Virtualization offers many advantages, but the server consolidation also presents new challenges. Failover capabilities within clusters help recover VMs when a host fails, but there are many aspects to consider when designing these failover clusters to ensure you protect each VM.
One common principle of these failover clusters, and one of the basic advantages of virtualization, is improving resource utilization by ensuring hosts in the cluster run VMs at all times. Under this strategy, each host sets aside a percentage of memory and computing resources so that it can accept more VMs if another host in the cluster fails. During normal operations, this strategy maximizes resource use by distributing space capacity and avoiding the need for idle servers. It also minimizes the number of VMs affected by a host failure, since each host runs fewer VMs.
When a host in this cluster fails, software distributes VMs from that host among the remaining hosts with space capacity. Of course, there must be sufficient resources on the surviving hosts to power on every VM, particularly the largest VMs, which also tend to be the most important.
Sizing space capacity
The percentage of space capacity set aside on each server is directly related to the number of hosts in a cluster. Generally, a small cluster will set aside one host's worth of resources. Larger clusters may set aside two or three. For example, a four-node cluster might set aside 25% of each host's resources to be available to restart VMs after a fault. A 12-node cluster that needs to survive two hosts failing will set aside 17%.
However, large VMs pose a problem for this strategy. Since this model distributes spare capacity across several hosts, a host may not have enough space capacity to start a large VM. In the 12-node example above, a host may not be able to restart a VM that consumed more than 17% of its original host's resources.
Ten years ago, when virtualization was first growing in popularity, the average VM required only a couple gigabytes of RAM and a single CPU, while the average physical server had four cores and tens of gigabytes of RAM. The amount of resources required to power on each VM was small. It was easy to find spare capacity on remaining hosts to restart these VMs when a host failed. Clusters were often small and lightly loaded, so there was plenty of spare capacity. Many organizations still have many small VMs acting as authentication or file and print servers, but increasingly they also rely on large VMs.
Large VMs can cause big problems
Now that virtualization is well established and widely deployed we see larger clusters. Clusters are much more likely to be heavily loaded now that we trust the hypervisor to manage resources. Many companies are also now virtualizing large and important workloads, such as databases, ERP servers and Exchange servers. These big workloads require large VMs that need a lot of CPU and RAM.

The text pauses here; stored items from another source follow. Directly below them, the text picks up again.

Calculated properties

LiBaScP₂ (I-4m2) by HSE06 hybrid DFT -> average electron effective mass 0.41 m_e
CaGaAlS₄ (Cmcm) by r2SCAN meta-GGA -> average electron effective mass 0.49 m_e
Na₅H₃F₂ (C2/m) by HSE06 hybrid DFT -> average electron effective mass 0.69 m_e
NaSbTe₂ (R3m) by GGA-PBEsol -> average electron effective mass 0.13 m_e
SrBeSbH (P3m1) by DFT-LDA -> average electron effective mass 0.60 m_e
BaSr₃S₄ (P4/mmm) by M11-L -> average electron effective mass 0.51 m_e
C₂BiSbO₆ (R3m) by rVV10 -> average electron effective mass 0.39 m_e
Ga₂B₂AsPSb₂ (C2) by DFT-LDA (remark: doubtful: the gap is so narrow that the bands may be inverted) -> average electron effective mass 0.26 m_e
ScAgS2 (P-421m) by r2SCAN meta-GGA (remark: doubtful) -> average electron effective mass 1.97 m_e
BaCaTi2O6 (R3) by r2SCAN meta-GGA (remark: doubtful) -> average electron effective mass 3.97 m_e
Mg₂Pb₄TeSSe₄ (C2/m) by r2SCAN+rVV10 -> average electron effective mass 0.22 m_e
NaAgPbSnCl₆ (R3) by r2SCAN+SOC -> average electron effective mass 1.80 m_e
CsNO3 (R3m) by GGA-PBEsol -> average electron effective mass 2.53 m_e
CdZn₃Te₂Se₂ (Pmm2) by r2SCAN meta-GGA -> average electron effective mass 0.11 m_e
LaHAt₂ (P6₃/mmc) by TASK -> average electron effective mass 1.29 m_e
K₂NaNbSe₄ (I-42m) by MS1 -> average electron effective mass 0.90 m_e
Zr₂SSe₃ (P-1) by r2SCAN+rVV10 (remark: doubtful) -> average electron effective mass 0.46 m_e
AlGaTe₃ (Cc) by GGA-PBEsol -> average electron effective mass 0.28 m_e
MgZnCdSe₂Te (P1) by vdW-DF-cx -> average electron effective mass 0.12 m_e
LaAuSe₂ (Pnnm) by GGA-PBEsol -> average electron effective mass 0.33 m_e
InPbI₂Br (Cm) by GGA-PBEsol -> average electron effective mass 0.45 m_e
LaGaSe2 (Pmn21) by HSE06 hybrid DFT -> average electron effective mass 0.77 m_e
ScInN₂ (P-3m1) by DFT-LDA -> average electron effective mass 0.37 m_e
B5N4P (I-4) by LAK (remark: doubtful) -> average electron effective mass 0.38 m_e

If you have a fully loaded cluster of six physical hosts each with 128 GB of RAM, they will have one sixth of their RAM available as spare capacity for failover (about 21 GB on each host). Clearly a single VM that requires 32 GB of RAM will not be able to restart in the cluster. One way to protect the 32 GB VM in this example would be to increase the RAM in each host to 192 GB.
Another way to avoid the issue is to use a standby host instead of a distributed capacity model. A standby host that is empty during normal operation can receive every VM when another host fails. This goes against the principle of maximizing resource utilization since the standby host is idle and unused most of the time. However, it does ensure that you can restart even the largest VM running in the cluster.
A simple principle to sizing failover clusters is to consider your largest VMs. For example, few large VMs are best suited to a small cluster of large physical hosts -- just be sure that your largest VM does not exceed the space capacity on any host. Small VMs work well on any type of cluster. If you only have small VMs, you can maximize resources by using larger clusters and leaving less spare capacity on each host. In general, design your cluster to support the largest VM and the smaller VMs will likely fall into place.